The city council passed Local Law 42 in 2023 after years of hearings and debate, including input from the mayor and the New York City Department of Correction, not to be confused with the New York State Department of Corrections and Community Supervision. It banned solitary and other severe restrictions on movement, granted due process protections during disciplinary hearings, improved services offered to the incarcerated, and required more reporting on discipline.
Adams vetoed the law, but the council overrode his veto, all within a month of its initial passing. He declared a state of emergency and issued two emergency orders suspending it the day before it would have taken effect, which he periodically renewed.

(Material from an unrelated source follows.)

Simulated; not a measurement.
{"formula": "CaLaFeVO6", "space_group": "Pc", "property": "vacancy", "of": {"defect": "La vacancy", "charge": 0}, "method": {"name": "r²SCAN+U (U = 2.5 eV on Fe and 1 eV on V) supercell, relaxed in a fixed cell", "program": "dft", "known_error": ""}, "notes": ["It is in an antiferromagnetic supercell of 80 atoms that repeats every 10.9 Å.", "In the compound the chemical potential of La is at most its element's, and wherever it is lower, the vacancy costs less by as much.", "Only the neutral defect was calculated, though in a crystal with a gap a charged one may cost less.", "The remaining notes are on the crystal's structure and ground state.", "In our tests on oxides, the gap in r²SCAN with a U missed measured ones by 0.5 eV on average, and was about as often too wide as too narrow.", "r²SCAN+U can choose the wrong magnetic order, or give one to a crystal that really has none."], "caution": "Some of these results are doubtful; see the notes after them.", "values": {"formation_energy_with_its_atom_put_in_its_element_eV": 8.1, "element_as": "double hcp La (space group P6_3/mmc)", "change_of_net_moment_muB": 1.0}, "structure": {"cell": {"a": 5.472, "b": 5.54, "c": 9.368, "beta": 125.65}, "sites": [["Ca", "2a", 0, 0.2072, 0], ["La", "2a", 0.4787, 0.2789, 0.4996], ["Fe", "2a", 0.2374, 0.251, 0.7507], ["V", "2a", 0.7361, 0.2498, 0.2486], ["O", "2a", 0.0558, 0.033, 0.2877], ["O", "2a", 0.4122, 0.4581, 0.2092], ["O", "2a", 0.486, 0.0302, 0.7132], ["O", "2a", 0.5791, 0.2627, 0.0114], ["O", "2a", 0.9118, 0.2327, 0.4902], ["O", "2a", 0.9905, 0.4652, 0.793]], "relaxed_in": "r²SCAN+U (U = 2.5 eV on Fe and 1 eV on V)", "starting_structure": "a calculated one from the Materials Project"}, "ground_state": {"method": "r²SCAN+U", "program": "dft", "energy_above_hull_meV_per_atom": 21, "magnetic_order": "antiferromagnetic"}, "notes_on_the_results": {"notes": ["Those differ slightly, which adds to the error of any difference between the runs, and can by itself fail a check.", "Relaxing moves the nearest atoms: 8 O by 0.08 Å outwards on average.", "The crystal's gap in r²SCAN+U is 0.97 eV, and the vacancy leaves no level deep in it, and no free electrons or holes. Its empty levels lie down to about 0.2 eV under the conduction band.", "If La's charge in the crystal is +3, as was assumed, its vacancy leaves three holes. A U can hold them on single atoms, so relaxations were started with them on chosen atoms, and with none chosen. In the lowest, they go mainly to 1 V at 3.2 Å, 1 V at 3.3 Å and 1 V at 3.5 Å from the empty site. The moment within those atoms' spheres is 0.0 μB, against 0.7 in the crystal. Every start ended in that state. No start put a lone hole on a single anion. Other placements may be lower.", "A learned potential (PET-OMat) gave DFT its first guess, and found no other low minimum by pushing the atoms around this vacancy. Four further starting structures for DFT had a new bond between two of the vacancy's anions, or one anion moved into the empty site. Those gave no clearly lower form. Also relaxed: the same site from a starting structure with bonded anions, 0.07 eV higher (its largest move is V's 0.23 Å).", "The remaining notes are on the crystal's structure and ground state.", "The lowest calculated mixture of competing phases rests on the fitted energy of Fe, with which that metal's compounds are usually off by 0.1 eV for each of its atoms, and seldom by over 0.3. Alloys and other metal-rich compounds of Fe are left out in r²SCAN+U, and one of them might lower the mixture."]}, "run_times": {"this_property": ["The learned potential PET-OMat, relaxations of a supercell with a vacancy (79 atoms, 1 defect position): 71 s on 16 vCPUs (Intel Xeon).", "r²SCAN+U single point, 7 runs (spin-polarised): from 19 s (20 atoms, 64 k-points) to 7.2 min (79 atoms, 16 k-points) on 16 vCPUs, summing to 27 min.", "r²SCAN+U relaxation in a fixed cell, 17 runs (16 k-points, spin-polarised): from 5.0 min (80 atoms, 6 steps) to 28 min (79 atoms, 30 steps) on 16 vCPUs (AMD EPYC), summing to 3.8 h.", "r²SCAN+U single point, with its SCF unconverged, 2 runs (79 atoms, 16 k-points, spin-polarised): 14 to 20 min each on 16 vCPUs.", "r²SCAN+U single point, 2 runs (79 atoms, 16 k-points, spin-polarised): 21 to 30 min each on 32 vCPUs (AMD EPYC).", "Together these used 105 vCPU-hours.", "Its runs, timed or not, include those on the perfect crystal, but not any shared ones behind its element's energy."]}}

The mayor cited staffing shortages and the inability of guards to constrain prisoners to justify the emergency. But those orders were challenged for being arbitrary and capricious, contradicting the law, and usurping council authority.
The court found that using emergency powers here violated the law. Pearlman said that the city council overturning the mayor’s veto was not actually an emergency, but “a democratic process, clearly laid out in the New York City Charter.” He also ruled that Adams cannot make further orders to prevent that law.
Victor Pate, HALTsolitary Campaign Co-Director and a survivor of solitary on Rikers Island, applauded the decision. “The mayor and DOC must now finally implement Local Law 42 to end solitary confinement and utilize alternatives proven to reduce harm and improve safety for everyone,” he said.